> _Activity_
From the listing below, copy out every line where the word "cubic" appears.

> _Exercise data_

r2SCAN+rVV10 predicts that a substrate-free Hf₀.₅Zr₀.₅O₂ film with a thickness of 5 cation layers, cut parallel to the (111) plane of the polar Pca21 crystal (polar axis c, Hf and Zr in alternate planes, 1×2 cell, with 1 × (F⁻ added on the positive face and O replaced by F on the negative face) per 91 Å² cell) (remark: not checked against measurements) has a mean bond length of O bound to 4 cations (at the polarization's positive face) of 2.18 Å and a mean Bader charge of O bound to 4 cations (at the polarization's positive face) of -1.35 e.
---
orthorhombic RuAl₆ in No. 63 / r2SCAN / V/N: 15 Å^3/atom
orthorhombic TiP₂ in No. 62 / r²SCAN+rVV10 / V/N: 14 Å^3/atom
...
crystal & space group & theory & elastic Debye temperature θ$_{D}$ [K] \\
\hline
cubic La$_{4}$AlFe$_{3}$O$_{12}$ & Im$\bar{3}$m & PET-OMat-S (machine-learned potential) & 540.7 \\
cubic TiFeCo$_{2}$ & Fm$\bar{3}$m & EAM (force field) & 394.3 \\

> _Written reply_
cubic La$_{4}$AlFe$_{3}$O$_{12}$ & Im$\bar{3}$m & PET-OMat-S (machine-learned potential) & 540.7 \\
cubic TiFeCo$_{2}$ & Fm$\bar{3}$m & EAM (force field) & 394.3 \\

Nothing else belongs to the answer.